THE Bank of Namibia’s Monetary Policy Committee raised the repo rate by 25 basic points to 6.75% on 17 June, following the South African Reserve Bank’s 25 bps hike in May.
For Namibia, the decision was largely a response to South Africa, as a large negative interest-rate spread between the two countries could encourage capital outflows and place pressure on foreign reserves and the currency peg.
The broader reason behind the shift to a more restrictive monetary policy stance is the inflation risk created by the Middle East conflict.
Central banks are trying to get ahead of the shock before it becomes more broad-based and embedded in inflation expectations.
Even though higher rates cannot solve the supply-side issues driving the initial price pressure, they can dampen demand and help prevent a temporary oil-price shock from turning into a broader inflation problem.
However, there is a strong argument that both central banks may have moved too hastily.
The US Federal Reserve and the European Central Bank both kept rates unchanged.

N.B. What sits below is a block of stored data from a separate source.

At the r2SCAN+rVV10 level, ZrO2 with the tetragonal P42/nmc structure (-3% biaxial strain relative to the polar phase's (001) plane, lowest-energy orientation for this phase) shows an effective coordination number of Zr of 6.6, a mean bond length of Zr of 2.139 Å, an effective coordination number of O of 3.3 and a mean bond length of O of 2.139 Å.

| compound | case | theory | remark | number of film–electrode N–N contacts per unit area [per nm²] | d_min(film N–electrode N) [Å] | mean interatomic distance for film–electrode N···N contacts [Å] | surface density of contacts between the film's N and the electrode's V [per nm²] | length of the shortest contact between nitrogen in the film and vanadium in the electrode [Å] | mean interfacial bond length between film N and electrode V [Å] |
|---|---|---|---|---|---|---|---|---|---|
| a shorted capacitor of wurtzite Al0.67Sc0.33N (0001) between N-ended VN(111) electrodes | 8 cation planes thick, ordered alloy with zigzag chains of the rarer cation, rock-salt VN strained to fit the film, abrupt single-domain model, at the interface that the polarization points away from | r2SCAN+rVV10 | not checked against measurements; an electrode reconstructed | 3.6 | 1.44 | 1.44 | 3.6 | 1.80 | 1.80 |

Ga-Zn-O in the amorphous phase (Ga:Zn at. ratio 1:5), "Zn atom (neighbours O at 1.87, 1.95, 1.96 and 2.01 Å; nearest metal Zn at 2.88 Å; 2.41 Å from the defect) at an O vacancy (charge +1; the missing O was bonded to 4 Zn; nearest metals Zn at 1.8 Å, Zn at 1.9 Å, Zn at 2.4 Å, Zn at 3.0 Å and Zn at 3.1 Å)", LAK on r2SCAN geometries, not checked against measurements; a learned potential made the glass; the isotropic part lacks core polarization; this form is never the stable one in HSE06, ⁶⁷Zn Fermi contact coupling constant -8.5 MHz; ⁶⁷Zn hyperfine principal value (smallest in magnitude) -7.6 MHz; ⁶⁷Zn hyperfine coupling A_yy (intermediate-magnitude principal value) -8.3 MHz; largest-magnitude principal component of the zinc-67 hyperfine interaction -9.5 MHz
non-crystalline In–Ga–Zn oxide with [In]:[Ga]:[Zn] = 1:2:1, "Zn atom (neighbours O at 1.99, 2.02, 2.07, 2.10 and 2.21 Å; nearest metal Ga at 2.88 Å; 4.77 Å from the defect) at an O vacancy (charge +1; the missing O was bonded to 1 In, 1 Ga and 1 Zn; nearest metals Ga at 1.9 Å, Zn at 2.0 Å, In at 2.9 Å, Ga at 3.1 Å and Ga at 3.2 Å)", LAK on r2SCAN geometries, not checked against measurements; a learned potential made the glass; the isotropic part lacks core polarization; this form is never the stable one in HSE06, ⁶⁷Zn Fermi contact coupling constant 6.3 MHz; ⁶⁷Zn hyperfine principal value (smallest in magnitude) 5.5 MHz; ⁶⁷Zn hyperfine coupling A_yy (intermediate-magnitude principal value) 5.7 MHz; largest-magnitude principal component of the zinc-67 hyperfine interaction 7.7 MHz
In-Zn-O in the amorphous phase (In:Zn at. ratio 1:3), "Zn atom (neighbours O at 1.92, 1.93 and 2.03 Å; H at 1.61 Å; nearest metal Zn at 2.64 Å; 1.61 Å from the defect) at an O vacancy holding two H (charge +1; as two H on metals; the missing O was bonded to 2 In and 2 Zn; nearest metals Zn at 1.8 Å, Zn at 2.4 Å, In at 2.5 Å, In at 2.6 Å and Zn at 2.7 Å)", HSE06 on r2SCAN geometries, a learned potential made the glass; the structure isn't a minimum in HSE06; the isotropic part lacks core polarization; this form is never the stable one in HSE06, ⁶⁷Zn Fermi contact coupling constant 25.0 MHz; ⁶⁷Zn hyperfine principal value (smallest in magnitude) 21.2 MHz; ⁶⁷Zn hyperfine coupling A_yy (intermediate-magnitude principal value) 22.7 MHz; largest-magnitude principal component of the zinc-67 hyperfine interaction 31.2 MHz
non-crystalline In–Ga–Zn oxide with [In]:[Ga]:[Zn] = 1:1:4, "Zn atom (neighbours O at 1.86, 1.90 and 2.01 Å; nearest metal Zn at 2.76 Å; 1.89 Å from the defect) at an O vacancy (charge +1; the missing O was bonded to 1 In and 3 Zn; nearest metals Zn at 1.7 Å, Zn at 1.7 Å, Zn at 1.9 Å, In at 2.4 Å and Ga at 3.6 Å)", r2SCAN, not checked against measurements; a learned potential made the glass; the isotropic part lacks core polarization; this form is never the stable one in HSE06, ⁶⁷Zn Fermi contact coupling constant 26.1 MHz; ⁶⁷Zn hyperfine principal value (smallest in magnitude) 15.1 MHz; ⁶⁷Zn hyperfine coupling A_yy (intermediate-magnitude principal value) 26.7 MHz; largest-magnitude principal component of the zinc-67 hyperfine interaction 36.5 MHz
Ga-Zn-O in the amorphous phase (Ga:Zn at. ratio 2:1), "Zn atom (neighbours O at 1.91, 1.95, 2.05 and 2.09 Å; nearest metal Ga at 2.85 Å; 5.24 Å from the defect) at an O vacancy holding one H (charge 0; as H on metal; the missing O was bonded to 2 Ga and 1 Zn; nearest metals Ga at 1.7 Å, Ga at 2.1 Å, Zn at 2.2 Å, Ga at 3.1 Å and Ga at 3.3 Å)", HSE06 on r2SCAN geometries, not checked against measurements; a learned potential made the glass; it may ionize in a larger cell; the isotropic part lacks core polarization; this form is never the stable one in HSE06, ⁶⁷Zn Fermi contact coupling constant 15.8 MHz; ⁶⁷Zn hyperfine principal value (smallest in magnitude) 14.9 MHz; ⁶⁷Zn hyperfine coupling A_yy (intermediate-magnitude principal value) 15.1 MHz; largest-magnitude principal component of the zinc-67 hyperfine interaction 17.3 MHz
non-crystalline In–Ga–Zn oxide with [In]:[Ga]:[Zn] = 5:1:3, "Zn atom (neighbours O at 1.94, 2.00, 2.02 and 2.21 Å; H at 1.69 Å; nearest metal In at 2.91 Å; 1.69 Å from the defect) at interstitial H (charge 0; as H on metal; nearest metals Zn at 1.7 Å, In at 2.2 Å, Zn at 2.6 Å, Ga at 3.0 Å and Ga at 3.2 Å)", r2SCAN, a learned potential made the glass; the structure isn't a minimum in HSE06; the isotropic part lacks core polarization; this form is never the stable one in HSE06, ⁶⁷Zn Fermi contact coupling constant -48.7 MHz; ⁶⁷Zn hyperfine principal value (smallest in magnitude) -27.3 MHz; ⁶⁷Zn hyperfine coupling A_yy (intermediate-magnitude principal value) -52.6 MHz; largest-magnitude principal component of the zinc-67 hyperfine interaction -66.1 MHz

The global backdrop has also shifted quickly in a more positive direction.
A United States-Iran peace framework now appears more realistic, with both sides expressing confidence in a deal, and oil prices have almost fallen back to pre-conflict levels.
If the agreement holds and shipping normalises, the inflation impulse that triggered the hikes could fade relatively quickly.
However, there will still be issues around global oil stockpiles even if peace were to hold, and peace is not a certainty.
Israel appears less committed to de-escalation, and continue to strike Hezbollah in Lebanon to disrupt proceedings.
That said, markets appear to expect conditions to normalise relatively rapidly.
This can be seen not only in the oil price, but also in South African interest-rate expectations.
South African interest-rate expectations can be seen through the FRA curve.
A Forward Rate Agreement, (FRA), is a short-term interest-rate derivative that effectively shows where the market expects short-term interest rates to be in the future.
The chart shows that markets still expect one more rate hike before the end of the year, before cuts re-emerge in ‘27.
However if the peace deal does hold the latest hike may be all we see of its nature for the foreseeable future.
– Oliver Diggle is an economist at Cirrus.